# EXERCISE DETAILS:
Using the indemnification agreement excerpt, answer these questions.
1. From what kind of insurers must the D&O Insurance come under Section 3(a)?
2. Whose rights and benefits must the Indemnitee be given under the D&O policies if the Indemnitee is an officer but not a director of the Company?
3. Who can authorize in advance or consent to a Claim initiated by the Indemnitee, under exception (i)?

# DOCUMENT EXTRACT:

3. Directors and Officers Insurance. (a) As long as the Indemnitee
shall continue to serve as an Agent and thereafter as long as the Indemnitee
shall be subject to any possible Claim by reason of the fact that the Indemnitee
was an Agent, the Company, subject to Section 3(c) hereof, shall maintain and/or
promptly obtain in full force and effect, D&O Insurance in reasonable amounts
from established and reputable insurers.
(b) In all policies of D&O Insurance, the Indemnitee shall be
named as an insured in such a manner as to provide the Indemnitee the same
rights and benefits as are accorded to the Company's most favorably insured
directors, if the Indemnitee is either a director, or is Counsel, or is a
full-time consultant to the Company, or to the Company's most favorably insured
officers, if the Indemnitee is an officer but not a director of the Company, or
to the Company's or a Subsidiary's most favorably insured key employees, if the
Indemnitee is a key employee but is neither an officer nor director of the
Company.
(c) Notwithstanding the foregoing, the Company shall have no
obligation to obtain or maintain D&O Insurance if the Company determines in good
faith that such insurance is not reasonably available, the premium cost for such
insurance is disproportionate to the amount of coverage provided, the coverage
provided by such insurance is limited by exclusions so as to provide an
insufficient benefit, or the Indemnitee is covered by similar insurance
maintained by a Subsidiary.
4. Indemnification. (a) Except as otherwise herein provided, the
Company shall pay on behalf of Indemnitee, or if Indemnitee shall have paid such
amounts, promptly shall indemnify and pay over to Indemnitee for all Expenses
and liabilities of any nature whatsoever, including but not limited to
judgments, fines, penalties, amounts paid in settlement, interest, assessments
and other charges which Indemnitee is or becomes legally obligated to pay
because Indemnitee is or becomes a party to or witness or other participant to,
or is threatened to be made a party to or witness or other participant in a
Claim, including without limitation a Claim by or in the name of the Company or
a Subsidiary to procure a judgment in its favor, by reason of the fact that
Indemnitee is or was an Agent, or by reason of any action, inaction or omission
by Indemnitee in his capacity as Agent, provided that Indemnitee shall have
acted in good faith and in a manner he or it reasonably believed to be in, or
not opposed to, the best interests of the Company or a Subsidiary, and with
respect to any criminal action or proceeding, had no reasonable cause to believe
his conduct was unlawful.
<PAGE>
(b) Notwithstanding any other provisions of this Agreement to the
contrary, the following exceptions apply to the Company's obligation to
indemnify the Indemnitee:
(i) The Company shall not be obligated to indemnify
Indemnitee in connection with any Claim (or part thereof) initiated by
Indemnitee, except for a Claim to enforce Indemnitee's right to indemnification,
unless such Claim (or part thereof) was authorized in advance or consented to by
the Board of Directors of the Company.

# DATA FOR REVIEW:
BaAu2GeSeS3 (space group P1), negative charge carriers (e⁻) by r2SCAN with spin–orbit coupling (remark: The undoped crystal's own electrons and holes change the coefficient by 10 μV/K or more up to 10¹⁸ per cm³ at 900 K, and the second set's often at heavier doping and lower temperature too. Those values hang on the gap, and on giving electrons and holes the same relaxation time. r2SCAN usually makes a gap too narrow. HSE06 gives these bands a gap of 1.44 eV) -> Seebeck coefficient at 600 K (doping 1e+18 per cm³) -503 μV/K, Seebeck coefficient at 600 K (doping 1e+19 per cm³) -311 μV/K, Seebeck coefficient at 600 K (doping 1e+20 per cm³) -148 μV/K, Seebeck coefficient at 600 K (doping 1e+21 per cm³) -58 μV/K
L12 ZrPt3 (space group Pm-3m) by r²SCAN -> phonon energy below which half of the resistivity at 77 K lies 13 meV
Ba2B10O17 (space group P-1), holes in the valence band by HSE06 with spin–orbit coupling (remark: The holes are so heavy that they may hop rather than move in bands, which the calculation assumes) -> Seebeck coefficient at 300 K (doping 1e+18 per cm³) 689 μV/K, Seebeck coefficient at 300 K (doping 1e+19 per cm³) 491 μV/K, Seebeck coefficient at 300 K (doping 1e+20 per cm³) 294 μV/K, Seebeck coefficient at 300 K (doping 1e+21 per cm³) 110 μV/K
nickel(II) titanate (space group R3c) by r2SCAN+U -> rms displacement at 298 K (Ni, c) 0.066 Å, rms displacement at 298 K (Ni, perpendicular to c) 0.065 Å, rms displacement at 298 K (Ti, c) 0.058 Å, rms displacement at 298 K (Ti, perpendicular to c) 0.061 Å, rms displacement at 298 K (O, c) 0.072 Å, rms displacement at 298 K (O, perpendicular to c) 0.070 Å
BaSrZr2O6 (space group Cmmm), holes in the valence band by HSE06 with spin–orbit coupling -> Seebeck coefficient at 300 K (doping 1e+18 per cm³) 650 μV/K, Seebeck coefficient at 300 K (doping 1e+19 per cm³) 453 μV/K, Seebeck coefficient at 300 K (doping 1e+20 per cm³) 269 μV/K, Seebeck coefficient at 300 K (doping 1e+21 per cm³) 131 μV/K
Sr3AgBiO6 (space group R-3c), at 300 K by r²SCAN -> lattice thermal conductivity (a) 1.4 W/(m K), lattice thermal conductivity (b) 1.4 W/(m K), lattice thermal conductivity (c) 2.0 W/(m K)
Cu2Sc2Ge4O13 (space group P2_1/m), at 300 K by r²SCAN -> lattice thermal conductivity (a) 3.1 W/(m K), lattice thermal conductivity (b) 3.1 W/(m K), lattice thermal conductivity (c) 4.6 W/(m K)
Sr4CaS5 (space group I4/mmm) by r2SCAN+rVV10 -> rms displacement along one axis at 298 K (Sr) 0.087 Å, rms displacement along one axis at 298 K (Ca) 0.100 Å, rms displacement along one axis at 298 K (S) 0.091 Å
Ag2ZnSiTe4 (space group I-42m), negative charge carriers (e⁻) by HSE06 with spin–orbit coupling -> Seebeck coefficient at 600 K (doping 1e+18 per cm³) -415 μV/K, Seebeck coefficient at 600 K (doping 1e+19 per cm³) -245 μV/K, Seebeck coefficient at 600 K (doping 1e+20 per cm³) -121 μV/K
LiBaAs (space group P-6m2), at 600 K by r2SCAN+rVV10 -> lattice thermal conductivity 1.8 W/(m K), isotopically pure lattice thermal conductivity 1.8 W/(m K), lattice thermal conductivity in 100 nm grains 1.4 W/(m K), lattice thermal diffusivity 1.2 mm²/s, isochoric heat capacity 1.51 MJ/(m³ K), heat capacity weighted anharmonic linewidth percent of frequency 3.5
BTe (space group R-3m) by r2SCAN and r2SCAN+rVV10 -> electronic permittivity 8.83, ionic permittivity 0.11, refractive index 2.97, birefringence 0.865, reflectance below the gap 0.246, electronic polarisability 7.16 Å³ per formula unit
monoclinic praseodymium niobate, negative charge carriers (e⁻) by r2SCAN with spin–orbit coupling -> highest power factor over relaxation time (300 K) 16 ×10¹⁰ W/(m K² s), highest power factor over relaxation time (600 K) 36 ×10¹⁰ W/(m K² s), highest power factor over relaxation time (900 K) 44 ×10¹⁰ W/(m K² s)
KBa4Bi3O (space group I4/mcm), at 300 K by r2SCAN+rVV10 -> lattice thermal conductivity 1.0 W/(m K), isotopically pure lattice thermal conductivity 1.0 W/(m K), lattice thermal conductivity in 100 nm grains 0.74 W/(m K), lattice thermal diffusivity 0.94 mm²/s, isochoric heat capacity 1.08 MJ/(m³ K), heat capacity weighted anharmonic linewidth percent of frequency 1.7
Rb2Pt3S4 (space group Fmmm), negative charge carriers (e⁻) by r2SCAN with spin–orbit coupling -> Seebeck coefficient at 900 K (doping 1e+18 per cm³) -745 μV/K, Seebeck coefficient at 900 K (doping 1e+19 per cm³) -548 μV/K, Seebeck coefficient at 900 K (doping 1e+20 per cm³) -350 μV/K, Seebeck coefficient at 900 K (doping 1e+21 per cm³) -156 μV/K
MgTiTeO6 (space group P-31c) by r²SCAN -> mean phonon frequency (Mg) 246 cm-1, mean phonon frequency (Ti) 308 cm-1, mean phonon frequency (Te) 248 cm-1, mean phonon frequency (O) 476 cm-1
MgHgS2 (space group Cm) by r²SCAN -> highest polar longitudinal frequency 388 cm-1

# FINISHED TASK:
1. Established and reputable insurers.
2. Those accorded to the Company's most favorably insured officers.
3. The Board of Directors of the Company.